The Bin Laden Raid: The Where and the How:


BBC:
Details are emerging of how al-Qaeda leader Osama Bin Laden was found and killed at a fortified compound on the outskirts of Abbottabad in north-west Pakistan.

The compound is just "a stone's throw" and less than 200 yards from the Pakistan Military Academy, an elite military training centre, which is Pakistan's equivalent to Britain's Sandhurst, one local journalist from Abbottabad told the BBC.

Other reports have put the distance at 800 yards.

But the compound lies well within Abbottabad's military cantonment - it is likely the area would have had a constant and significant military presence and checkpoints.

Pakistan's army chief is a regular visitor to the academy for graduation parades.

The operation began at about 2230 (1730 GMT) and lasted about 45 minutes, military sources told BBC Urdu. Two or three helicopters were seen flying low over the area. Witnesses say it caused panic among local residents.

But an IT consultant living in Abbottabad posted on twitter at about 0100 (2100 GMT) that a helicopter was hovering above Abbottabad. It is thought that he unintentionally tweeted details of what he could hear of the operation as it happened.

Barbed wire and cameras
The target of the operation was the compound, which had at its centre a large three-storey building.

When the helicopters landed outside, men emerged from the aircraft and spoke to locals in Pashto, witnesses told BBC Urdu.

People living in the area, known as Thanda Choha, were told to switch off their lights and not to leave their homes.

Shortly afterwards residents said they heard shots being fired and the sound of heavy firearms.

At some point in the operation one of the helicopters crashed, either from technical failure or having been hit by gunfire from the ground. (Note: US now reports a mechanical failure brought down the helicopter and it landed hard outside the compound.
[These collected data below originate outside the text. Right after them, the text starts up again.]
Simulation summary

SiP2 (space group P2); r2SCAN+rVV10; density 2.74 g/cm³; energy above competing phases 195 meV/atom; cohesive energy 3.95 eV/atom; states at Fermi level 0.22 per eV per atom
NaBO2 (space group P2_1); r2SCAN+rVV10; shear modulus 42 GPa; Young's modulus 105 GPa
Sr2SbI (space group R3m); HSE; theoretical least direct gap 1.94 eV
Fe2CoGe (space group P4/nmm); r²SCAN; volume 11.6 Å³ per atom
LiNbO2 (space group R-3m); r²SCAN; density 5.68 g/cm³; energy above competing phases 29 meV/atom; cohesive energy 6.00 eV/atom
Ga2SiSe (space group I-42d); GGA-PBE; theoretical least direct gap 0.81 eV
Fe2CrO3F3 (space group R-3); r2SCAN+U (remark: the magnetic order is undecided); largest atomic moment 4.02 μB; magnetisation 0.00 T; lead of parallel spins over the best other order -137 meV per magnetic atom
HgSiO3 (space group Pnma); HSE; theoretical least direct gap 4.46 eV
{"compound": "tetragonal InAsS₄", "space_group": "I4̄", "system": "Si-for-As substitution (Si_{As})", "method": "r²SCAN+rVV10 with HSE06 band edges", "number of unpaired electrons in the +1 charge state": 0.00, "number of unpaired electrons in the 0 charge state": 1, "number of unpaired electrons in the -1 charge state": 0.00}
{"compound": "orthorhombic CsOH (cesium hydroxide)", "space_group": "Pnma", "system": "S-for-O substitution (S_{O})", "method": "r²SCAN with HSE06 band edges", "remark": "further charges may be stable", "luminescence band width at 300 K for capture of an electron by the defect with charge +2 [eV]": 0.94}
First-principles data

## RbCu3OSe (space group P3m1)
MACE-MPA-0 (machine-learned potential) results
K0: 22 GPa

## Rb5CuSbAs (space group R3m)
PBEsol results
K0: 16 GPa

## ordered Mg₀.₅Cd₀.₅O (space group I4̄2d)
PBEsol results
K0: 113 GPa

## Cl₄In₂KTl (space group P2/m)
SevenNet-0 (machine-learned potential) results
K0: 21 GPa

## Ba₂CdS₄Sr (space group P2/m)
MACE-MPA-0 (machine-learned potential) results
K0: 46 GPa

## TaSi2C3 (space group I-4m2)
PBEsol results
K0: 211 GPa

## Ag3PS4 (space group P-43m)
PET-OMAD-S (machine-learned potential) results
K0: 64 GPa

## MoTa₄Ti (space group C2/m)
PBEsol results
K0: 198 GPa

## CuZn₂Zr₃ (space group P4/mmm)
r2SCAN results
K0: 116 GPa

## Ga₂Pt₃Sr (space group P6/mmm)
rev-vdW-DF2 results
K0: 133 GPa

## Al₃As₂In₃P₄ (space group P3m1)
r2SCAN results
K0: 75 GPa

## Bi₂CsRbZn₂ (space group P3̄m1)
PET-OMat-S (machine-learned potential) results
K0: 18 GPa

## TaVC (space group Cm)
PET-OMat-S (machine-learned potential) results
K0: 250 GPa

## Hg₃MgSeTe₃ (space group R3m)
PBEsol results
K0: 39 GPa

## HgMgP₄Pb₂ (space group I4̄)
PBEsol results
K0: 55 GPa

## MoAg2Cu (space group I4/mmm)
r2SCAN results
K0: 159 GPa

Computed values

With GGA-PBEsol, we obtain for RuRh₂Ni [P3m1] (remark: without LO-TO splitting) a highest-frequency Γ mode without LO–TO splitting of 278 1/cm.
With GGA-PBEsol, we obtain for Ruddlesden-Popper Sr₂SnO₄ [I4/mmm] (under biaxial strain of -2.4% in the (100) plane) (remark: without LO-TO splitting) a highest-frequency Γ mode without LO–TO splitting of 796 1/cm.
Calculations on L12 Ni₃Ge [Pm3̄m] (P = 6 GPa) with PET-OMAD-S (machine-learned potential) (remark: without LO-TO splitting) yield a highest-frequency Γ mode without LO–TO splitting of 309 1/cm.
Calculations on an atomically thin sheet of TaS₂ (both in-plane lattice constants changed by +2%) with GGA-PBEsol (remark: without LO-TO splitting) yield a highest-frequency Γ mode without LO–TO splitting of 388 1/cm.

DFT results

According to MS-PBEl, P substituting for O (6-fold site) in Ca6TaO8 (I4/mmm) (1 in 16) (remark: doubtful: it includes the strain energy of another functional's geometry) has a substitution energy of 4.5 eV.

It was destroyed on site by special forces operatives.

The compound was about 3,000 sq yards in size but people from the area told the BBC that it was surrounded by 14ft-high walls, so not much could be seen of what was happening inside.
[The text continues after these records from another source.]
First-principles data

Q: What does r²SCAN give for In6As2PSb3 [C2/m, no. 12]?
A: The cell volume per atom is 25.2 Å^3/atom.

Q: What does HISS give for VCr3Se5S [P1, no. 1]?
A: The cell volume per atom is 20.0 Å^3/atom.

Task: estimate the r²SCAN result for Zn2GaPN4 [I-4, no. 82].
Answer: cell volume per atom 10.6 Å^3/atom

Task: estimate the HSEsol result for RuCoPbO6 [P312, no. 149] (remark: doubtful).
Answer: cell volume per atom 10.6 Å^3/atom

Q: What does r²SCAN give for cubic InN?
A: The cell volume per atom is 15.7 Å^3/atom.
Measurements on InN (P63mc) find a volume of 15.39 Å³/atom (diffraction).

Q: What does LDA give for H4SnNCl3 [R3, no. 146] (at p = 1.5 GPa)?
A: The cell volume per atom is 16.6 Å^3/atom.

Task: estimate the r²SCAN result for AlSb [F-43m] (+1% biaxial strain in the (111) plane).
Answer: cell volume per atom 30.0 Å^3/atom
In the lab, unstrained AlSb (F-43m) shows a volume of 28.86 Å³/atom (diffraction).

Task: estimate the SCAN+rVV10 result for Tl2H2I3Br [Fmm2] (-1% biaxial strain in the (001) plane).
Answer: cell volume per atom 30.9 Å^3/atom

Task: estimate the SOGGA11 result for MgZn2WP4 [I-42m, no. 121].
Answer: cell volume per atom 21.6 Å^3/atom

Task: estimate the r²SCAN-L result for BaPtAs [P-6m2].
Answer: cell volume per atom 26.3 Å^3/atom

Task: estimate the MACE-MPA-0 (machine-learned potential) result for BaSi2 [P6/mmm] (-1% uniaxial strain along [11-20]).
Answer: cell volume per atom 25.6 Å^3/atom
Experiment gives unstrained BaSi2 (P6/mmm) a volume of 26.87 Å³/atom (diffraction).

Task: estimate the PBEsol+D3 result for Cs2MgH4 [I4/mmm, no. 139] (biaxially strained by +1.2% in the (100) plane).
Answer: cell volume per atom 18.5 Å^3/atom
Experimentally, unstrained Cs2MgH4 (Pnma) has a volume of 23.59 Å³/atom (diffraction).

DFT results

crystal & symmetry & functional & rate of change of the band gap with pressure [meV/GPa] & calculated volume deformation potential of the band gap a$_{V}$ [eV] & calculated derivative of the smallest direct gap with respect to ln V [eV] & logarithmic volume derivative of the magnetic moment & bulk modulus (K) [GPa] \\
\hline
CoAl2S4 & Fd-3m & r2SCAN & -29.8 & 2.79 & 2.66 & 0.18 & 93.3 \\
| crystal | space group | case | theory | remark | result |
|---|---|---|---|---|---|
| Ni9Ge | P-1 | - | DFT (r2SCAN) | - | net magnetization 0.5 Bohr magnetons per atom |
| HfZn3 | Cmcm | (310) surface | DFT (r2SCAN) | - | electron work function 4.4 eV |
| Ca2RhO5 | Pna21 | - | hybrid DFT (HSE06) | - | theoretical minimum direct band gap 1.21 eV |
| GePt₄ | I4₁/amd | - | DFT (r2SCAN) | - | net magnetization 0.0 Bohr magnetons per atom |
| CuKMnS₂ | I4̄m2 | - | DFT (r2SCAN) | - | theoretical energy band gap 2.1 eV |
| In₂N₄W | P4₁22 | - | DFT (r2SCAN) | - | net magnetization 0.0 Bohr magnetons per atom |
| Li3Y2InF12 | I41/a | - | DFT (r2SCAN) | - | E_form -3.7 eV atom⁻¹ |
| NbCuAu3As3 | P3 | - | r2SCAN+rVV10 | - | net magnetization 0.0 Bohr magnetons per atom |
| MnAlF7 | C2221 | - | r2SCAN+U | the magnetic order is undecided | net magnetization 0.3 Bohr magnetons per atom |
| AsB₃P₂ | Imm2 | - | hybrid DFT (HSE06) | - | theoretical energy band gap 1.8 eV |
| Ca4TiO5 | P1 | - | r2SCAN+U | - | mass per unit volume 3.62 g/cc; ΔE vs. competing phases 65 meV/atom |
| Cu₉Fe₃Mg₈O₂₇Sb₄ | P1 | - | r2SCAN+U | - | net magnetization 0.1 Bohr magnetons per atom |
| Ba₂Ge₃Li | P6/mmm | - | DFT (r2SCAN) | - | volume 28 Å^3/atom |
| As₃CuKMn₃ | P4mm | - | DFT (r2SCAN) | - | shear modulus μ 19 GPa; elastic modulus (E) 49 GPa |
| S₅SbScSn | P2₁/m | - | HSE06+D3 | - | E_form -1.0 eV atom⁻¹ |
| IrO₅Sr₃ | Immm | - | DFT (r2SCAN) | - | volume 16 Å^3/atom |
First-principles data

Within PET-OMat-S (machine-learned potential), the NiAs-type nickel antimonide (112̄0) surface (5.9 Å film) is found to have a specific surface energy of 0.96 J m-2. ordered WSe₁.₅Te₀.₅ in C2/m, #12 was studied in HSE06@PBE, where its calculated band gap equals 1.28 eV. Within r2SCAN+D3(BJ), an atomically thin sheet of InTeI in P2₁/c, #14 (2 layers) is found to have a calculated band gap of 1.55 eV. Experiment gives SnO (P4/nmm) a volume of 17.48 Å³/atom (diffraction). Within r2SCAN+rVV10, SnO (stannous oxide) in Pmn2₁, #31 is found to have a mean atomic volume of 19.0 Å^3/atom. Within LDA, ordered Sn₀.₂₅Ge₀.₇₅ in P3m1, #156 (remark: doubtful: the average over energy may be far from the value at the Fermi level itself, and can even change the other way) is found to have a N(E) within ~0.4 eV of EF of 0.102 states/eV per atom. In the lab, VO2 (P42/mnm) shows a = 4.549 Å (tetragonal) and a density of 4.65 g/cm³ (C4 (rutile type)). Within PBE, rutile vanadium dioxide in P4₂/mnm, #136 is found to have a lattice parameter along the a axis of 4.583 Å, a length of lattice vector c of 2.838 Å, a ρ of 4.620 g/cc, an average nearest-neighbor distance of 1.922 Å and a separation of the closest pair of atoms of 1.922 Å. Within BLYP, the TiFeSb (110) surface in F4̄3m, #216 (10.4 Å film) is found to have a N(E) within ~0.2 eV of EF of 0.972 states/eV per atom, a spin polarisation near the Fermi level of -17.24 % and a maximum local spin moment of 1.864 Bohr magnetons. Within PBE, antimony substituting for sulfur (site 1 of 5) in Zn₆S₅Se in Cm, #8 (1 in 10) is found to have an energy of substitution of 2.96 eV. Within LDA, the neutral hydrogen interstitial in 4H-tin(IV) selenide (under -3% of biaxial strain in the (0001) plane, 24-atom cell, Se-rich) is found to have an E_form of 0.26 eV. Within PBEsol, V substituting for Cr in a sheet of GeCrTe3 (1 in 6) is found to have a vacuum work function of 5.02 eV. An atomically thin sheet of MgH₄ZnO₄ in P2/m, #10 (1 layer) was studied in HSE06@PBE, where its electron affinity (EA) equals 1.15 eV. Cd₃SnS₄ in Cmmm, #65 was studied in revPBE (remark: doubtful: the average over energy may be far from the value at the Fermi level itself, and can even change the other way), where its N(E) within ~0.4 eV of EF equals 0.106 states/eV per atom.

Calculated properties

formula	space group	system	functional	remark	result
ordered Na₀.₅Li₀.₅In₀.₅Ga₀.₅S₂	P1, no. 1	-	r2SCAN meta-GGA	doubtful: it includes the strain energy of another functional's geometry	formation enthalpy -1.05 eV per atom
MgO₁₀P₂V₂	C2/m, no. 12	ε_[010] = +2%, uniaxial	HSE06 hybrid DFT	-	max. atomic spin moment ms 1.048 μ_B; strain energy Es 3.503 meV per atom; σ (uniaxial, tension positive) 4.972 GPa
Br₂CaCl₂Rb₂	I4/mmm, no. 139	-	DFT (PBEsol)	-	formation enthalpy -2.13 eV per atom
Co₂Ni₃Pt₂	C2/m, no. 12	-	PET-OMat-S (machine-learned potential)	without LO-TO splitting	highest optical phonon frequency at Γ 242 cm-1
AgAlGeS₄	I4̄, no. 82	-	SCAN0	-	strong-absorption edge at α = 10 × 10⁴ cm⁻¹ 4.422 eV; reflectance (589 nm) 16.69 %; real part of the complex refractive index at 589 nm 2.381; extinction coefficient k at 589 nm 0.000; real part of the complex refractive index at 193 nm 2.972; extinction coefficient k at 193 nm 1.251
HgO₆Pb₅	C2/m, no. 12	-	MACE-MPA-0 (machine-learned potential)	-	volume per atom 18.3 Å3/atom
Mo₅Ti₃	Pbam, no. 55	-	PET-MAD-S 1.6 (machine-learned potential)	-	Debye characteristic temperature from elastic data 371.4 K
Bi₃FeLa₂Rh₄	P4̄m2, no. 115	-	HSE03	not the ground state	calculated band gap 0.00 eV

The walls were topped by barbed wire and contained cameras.

There were two security gates at the house and no phone or internet lines running into the compound, the Associated Press (AP) reports.

'Waziristan Mansion'

After the operation witnesses said all they could see was flames snaking up from inside the house.

The forces conducting the operation later emerged from the compound, possibly with somebody who had been inside, local residents told the BBC.

They said that women and children were also living in the compound.

One local resident told the BBC Urdu service that the house was built by a Pashtun man about 10 or 12 years ago and he said that none of the locals were aware of who was really living there

According to one local journalist, the house was known in the area as Waziristani Haveli - or Waziristan Mansion.

The journalist said it was owned by people from Waziristan, the mountainous and inhospitable semi-autonomous tribal area close to the Afghan border, which until now most observers believed to be the hiding place for bin Laden.

This house was in a residential district of Abbottabad's suburbs called Bilal Town and known to be home to a number of retired military officers from the area.

Intelligence officials in the US are quoted by AP as saying that the house was custom-built to harbour a major "terrorist" figure.



It says CIA experts analysed whether it could be anyone else but they decided it was almost certainly Bin Laden.

Pakistani troops arrived at the scene after the attack and took over the area.

BBC correspondents say US troops were probably operating out of a base used by US Marines in Tarbela Ghazi, an area close to Abbottabad.